Go Back

Blackcurrant Streusel Cake

Prep Time38 minutes
Cook Time50 minutes
Course: Dessert/Fika
Servings: 8 portions

Ingredients

  • 135 g unsalted butter melted & cooled to room temp
  • 190 g self raising flour
  • 1 tsp baking powder
  • 1/2 tsp fine sea salt
  • 1 tsp cinnamon
  • 180 g blackcurrants
  • 100 g light brown sugar
  • 60 g caster sugar
  • 2 large eggs
  • 1 tsp natural vanilla extract
  • 60 g Greek-style yogurt

For the crumble

  • 50 g unsalted butter
  • 75 g plain flour
  • 40 g light brown or Demerara sugar
  • 15 g desiccated coconut
  • 1 pinch fine sea salt

Instructions

  • Preheat the oven to 160°C fan.
  • Grease and line the base of a 20cm round tin with parchment paper.
  • Make the crumble topping first: in a bowl, rub the butter, flour, salt and sugar together into fine crumbs.

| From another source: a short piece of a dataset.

PBEsol run on In2Cd [I4/mmm] finished: density = 7.683 g/cm³, mean distance to the nearest neighbour = 3.163 Å, lattice constant a = 3.781 Å, lattice constant c = 10.34 Å, mean distance from the In site to its 10 nearest neighbours = 3.239 Å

Add the desiccated coconut and stir. Set aside.
  • For the cake, sift the flour, baking powder, salt and cinnamon into a large bowl. Top and tail the blackcurrants. Set aside.
  • In another large bowl, using an electric whisk, or in a free standing food mixer, beat the sugar, cooled melted butter, eggs and vanilla extract until thick and creamy; this will take a few minutes on high speed.
  • With a large spoon, fold in the flour mixture, alternating with the yogurt. Don't over-mix, otherwise you will deflate the egg mixture.
  • Pour the batter into the prepared tin, scatter the blackcurrants over the surface (reserve a small handful to scatter on top of the crumble). Gently push them in. Sprinkle over the crumble, top with the reserved blackcurrants and bake in the preheated oven for 45-50 minutes, or until a skewer comes out clean.

Notes

*The addition of baking powder is not a mistake. I find the cake batter needs a little extra boost as it has the weight of the crumble to contend with.